Opinion

Anita Robinson: Forget the cash free society - I'm sticking to real money

We are rapidly moving towards a cashless society with increasing use of contactless payments.
We are rapidly moving towards a cashless society with increasing use of contactless payments. We are rapidly moving towards a cashless society with increasing use of contactless payments.

I view with alarm our incontinent rush towards a cashless society.

The reckless young gad about insouciantly with only a plastic card in their jeans pocket, while we, their parents, cling grimly to wallets and purses stuffed with notes and heavy with coins.

Without least a tenner, a fiver and five pound coins about my person, I suffer financial paralysis. How else does one manage parking fees, taxi-fares, flag-sellers, tips for hairdressers and waiters (if only to make sure the staff get it)?

Tradesmen too, prefer to see the colour of your money, rather than paid by cheque. Daughter Dear mocks me for still using cheques, though, funnily enough, doesn’t object to receiving one. At least with real money, you can see where it’s going and when you’re liable to run out.

For me, it’s psychologically dangerous not to carry cash. Apropos of nothing, don’t you just hate the slimy feel of the new banknotes that stick clammily together, yet slither slyly out of pockets and purses?

It is a truth universally acknowledged that possession of a debit and/or credit card is a recipe for recklessness and remorse – head-staggers when the bank statement rolls in and a blue fit when the credit card arrives on its heels.

There’s usually too much month at the end of one’s money. Pin numbers are lodged immovably in my forgettery. My mind goes blank when facing a cash dispensing machine, the sun shining obliquely across its grimy perspex screen. One unfortunate jab of a careless finger on the keypad; two abortive attempts and the third eats your card and you’re pauperised for days. Thence, hotfoot to the bank to sort it out. What a siege that turns out to be – and the bona fides they require practically include your shoe size and bust measurements.

I remember a discussion with Daughter Dear, then aged five and born with the acquisitive gene. “Climb upon my knee child of mine” I said, “and let me give you a crash course in economics. You know the story of the magic porridge pot that never empties?” She nodded sagely. “Well, it’s not like that. Money is a finite resource. You can’t take out more than you put in, otherwise the bank people get very cross and write to Daddy.

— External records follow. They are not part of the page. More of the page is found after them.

Estimates, from a fitted model

For each compound: ML-estimated elastic stiffness constant C13 [GPa]; ML-estimated highest phonon frequency [cm⁻¹]
Al0.01Rh0.99: 193, 246
SmO2: 94, 706
V2Ni3Ba2O2: 54, 401
strontium hexafluorogermanate (SrGeF6): 18.2, 643
OsSr2O4: 83, 703
Sn3Gd5: 29.6, 168
GeC: 73, 772
hexagonal FZn2 (P63/mmc, No. 194): 54, 306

Predictions of a model fitted to DFT for materials that may not exist.

| crystal | system | theory | remark | transition level above valence band (0/-1) [eV] |
|---|---|---|---|---|
| Ruddlesden–Popper Ba3Zr2O7 | K substitutional on Ba (K_Ba) | ML-DD-RSH-CAM | further charges may be stable | 1.69 |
Na2PtS2 (space group Cmc21) was studied in ML-PBEsol, where its bulk modulus B0 equals 45.1 GPa.
ordered YAgTe₀.₅Se₁.₅ (space group Cm) was studied in ML-r2SCAN+rVV10, where its bulk modulus B0 equals 58 GPa.
RbAgPuSe₃ (space group Cmcm) was studied in ML-r2SCAN, where its bulk modulus B0 equals 27.6 GPa.
Within ML-r2SCAN+rVV10, NaCl (space group Pm-3m) is found to have a bulk modulus B0 of 33.9 GPa.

And if your father discovers how much we spend on silly things, he’ll run away and never come back.” She pondered this for a moment, then said, “But Mumma, we can always get more out of the hole in the wall.” She’s considerably older now, but pretty much of the same mindset.

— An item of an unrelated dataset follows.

Task: estimate the ML-r2SCAN with HSE06 band edges result for Ni3Si on top of InAlAs2(001) (remark: this method failed a lab check).
Answer: electron barrier 0.62 eV

Task: estimate the ML-r2SCAN with HSE06 band edges result for CaGe on top of 6H-SiC(0001) (remark: this method failed a lab check).
Answer: electron barrier 0.62 eV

ML-r2SCAN meta-GGA gives an Er3Si5 contact on Cd2SeTe(001) an interface energy E_int of -0.40 J/m^2.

We baby boomers, born into a climate of growing prosperity, reared our own children with great expectations, no notion of economy and unable to distinguish ‘want’ from ‘need’. Consumerism, once considered an ill, is now the norm. We’ve all been inoculated with the acquisitive gene. In the current climate we’re bombarded daily by frenetically vivid and noisy advertising of the newest, most up-to-date ‘must-haves’ that persuade us to discard perfectly serviceable goods in favour of the latest model. It’s not called ‘the retail imperative’ for nothing. My dears, the concept of anything ‘lasting’ is so old hat. Meanwhile, the gap between the well-to-do and the barely-getting-by becomes a yawning chasm and the number of people in chronic and permanent debt grows apace.

The word ‘afford’ has fallen out of our vocabulary, to be replaced by ‘must have this’. It’s there for us immediately, often on temptingly easy terms. Instant gratification. Why wait? Yet how quickly the thrill of the new evaporates. Ease of acquisition devalues everything.

As I stir a spoonful of instant coffee into a mug, I think guiltily of the three percolators gathering dust in the garage, each of them a brief enthusiasm. Perusing a pretty selection of duvet covers in a magazine (though I have four for that bed already) this set would be perfect. Of course I’d need to replace the curtains and probably re-paint the walls. Hmm….

Change for change’s sake, powered by the retail imperative.